» Sat May 28, 2011 11:00 pm
First you need to break down the wholesale price of gas. Crude oil is priced about $112 per barrel, from which the refining process (which will cost $12-$13 per barrel) will extract 42 gallons of oil. So you're looking at almost $3 a gallon just to break even. Here in the U.S. the federal gas tax is 18.5 cents per gallon, the state gas taxes range from 4-5 cents (Alaska) to 40-45 cents per gallon (New York, California) and add to that 5-10 cents per gallon for the station itself. Add to that the cost of transportation and administration (payroll, health benefits, advertising, ect) and you see where the cost of gas goes. In the end the net profit for oil companies is about 4 cents per gallon (pre-tax), so even if an oil company were willing to cut their profits by half it would only knock off a few cents.

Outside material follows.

We ran r2SCAN meta-GGA on an O atom (bonded to 3 In and 1 Zn; 3.97 Å from the defect) at interstitial H (charge -1; as a hydroxyl; nearest metals Zn at 2.3 Å, In at 2.5 Å, In at 2.6 Å, In at 2.6 Å and In at 2.8 Å) in amorphous In-Ga-Zn-O (In:Ga:Zn = 4:1:1) (remark: not checked against measurements; a learned potential made the glass; it may ionize in a larger cell; metals trap two of the electrons, and in HSE06 such forms are almost never as stable as charge +1; without the cell's charged background, about 0.2 eV higher per unit of positive charge; with the core hole its sign may differ) and found that its O 1s binding energy shift without final-state effects, relative to the O average in the defect-free film is -0.09 eV and its initial-state O 1s core-level binding energy shift relative to the same atom in the defect-free structure is 0.08 eV.

We ran LAK on r²SCAN geometries on Ge (Fd-3m) with Al on 1.56% of the Ge sites (6.8×10²⁰ cm⁻³) (periodic array of neutral dopants, at the undoped r2SCAN lattice, no spin-orbit coupling, conduction band edge taken at L) (remark: not checked against measurements) and found that its ΔEV on doping (host-core aligned) is 0.078 eV, its spectral weight retained by the valence band edge is 98 %, its Al-projected weight of the valence-band edge is 1.4 %, its shift of the conduction band minimum on doping, referenced to the host atomic cores is 0.061 eV, its spectral weight retained by the conduction band edge is 96 % and its Al character of the CBM is 0.4 %.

I've been hearing about "Peak Oil" for 30 years and it always seems to have-just-happened, is-about-to-happen or will-happen-in15-20-years, so I'm not buying that idea any more. Just look at the study a little closer, are they talking about Oil Reserves, Oil Supply or Oil Resources. Oil Reserves means crude oil that has been pumped and is sitting in a barrel (consistently about a 5-10 year supply), Oil Supply is oil sitting in a well waiting to be pumped (consistently about a 50 year supply) and Oil Resources is all the rest of the oil in the world that we know about but don't know how to get (over 1000 years worth but if we can't get to it then does it matter?). Oil is a big business and there is constant technological advances allowing access to more of the proven resources, the world firs oil well (in Pennsylvania I believe) only went down 69 feet, versus 30K today.
OPEC does have strict control over the price of oil, and those countries get together on a regular basis to decide how much each will pump to keep the prices where they want. Every other oil producing country mostly goes with the price OPEC sets. But right now the prices are being set in American dollars. With the dollar weakening all commodities priced by the dollar (Gold, Silver, Oil) are going up in price. Right now the world runs on oil, so even with some people cutting back on driving it's not enough to even register on the global market. The price of crude is high because companies are willing to pay those prices.
What can be done about it? Without getting to deep I'd say either to strengthen or abandon the US dollar on the global market, mass produce alternative energies (I'd like to take the kind of power plants used in US Navy ships and hook them up in small towns across the US, but thats just me) or find a country(s) with enough oil to produce and set their own global prices as a counter to OPEC. However the humanitarian in me feels that the people in the OPEC countries need that income more that I need cheaper gas, but it's not a perfect world where that is actually happening.